The answer is not that they believe they know more about user needs than the users themselves, but rather, that they are afraid to relinquish control of product development.


We tend to hold closely those things that we care about most, so you can’t blame an organization for wanting to control every aspect of an application’s development, as they want to ensure its success. However, doing so isolates a development team from their users, and they have no way of validating the assumed value of any of the features in development.


In the government space, acquisition entities are hellbent on being good stewards of taxpayer dollars, so they fixate on every feature being built exactly as specified. Without fail, this means users are separated from development programs and, more often than not, they produce tools that don’t meet users’ needs, ultimately wasting hundreds of millions of taxpayer dollars.


In the private sector, when it becomes clear that a product is not on track to produce user value, investors or business leaders usually shut off the tap and the project is canceled.




Failing to delegate developmental authority to the user level all but guarantees that the product will be leaving value on the table.

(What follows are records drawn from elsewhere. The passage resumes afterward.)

Relaxed structures: GaN

In GaN at 1.5 GPa, every N atom was replaced by P, As or Sb. Each began in the structure of GaN, and the atoms and the lattice relaxed at 1.5 GPa within its symmetry.

GaP (I4mm), at 1.5 GPa, relaxed in rVV10:
{"group": "I4mm", "cell": {"a": 3.471, "c": 6.173}, "sites": [["Ga", "2a", 0, 0, 0.0278], ["P", "2a", 0, 0, 0.6389]]}

GaAs (I4mm), at 1.5 GPa, relaxed in rVV10:
{"group": "I4mm", "cell": {"a": 3.632, "c": 6.442}, "sites": [["As", "2a", 0, 0, 0.6382], ["Ga", "2a", 0, 0, 0.0285]]}

GaSb (I4mm), at 1.5 GPa, relaxed in rVV10:
{"group": "I4mm", "cell": {"a": 3.895, "c": 6.927}, "sites": [["Ga", "2a", 0, 0, 0.0295], ["Sb", "2a", 0, 0, 0.6372]]}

Giving a development team the autonomy to develop what they believe will create the most value for their users may seem like a risky move, but an organization that practices UCD doesn’t need to trust their development teams; they only need to trust their users. Dev teams practicing UCD are simply catalysts; they discover user needs and then build a product that brings a solution into existence. Making user-centered design a core tenet of an organization’s development process effectively neutralizes any potential biases brought to the program by leaders or development teams, and ensures that the end product is truly valuable for the intended users.


Luckily, almost 60% of companies in the private sector do incorporate user input during development, and programs like Kobayashi Maru and Kessel Run are currently bringing user-centered design practices into the government space.


Companies excelling at design outperform competitors by more than double at times, which should be incentive enough for everyone to start bringing more user input into their design practices. Likewise in the government space, programs like Kessel Run and Kobayashi Maru have led the charge on bringing user-centered design to the warfighter.




User adoption and satisfaction rates are impressively high and development timelines decrease from years to months.


The fear of allowing users to influence design and development has stymied too many organizations, and it’s time that user-centered design practices are embraced across the board from Silicon valley to the Department of Defense. Nobody knows users’ needs better than users themselves, so let’s take an old adage and give it a twist: The USER is always right.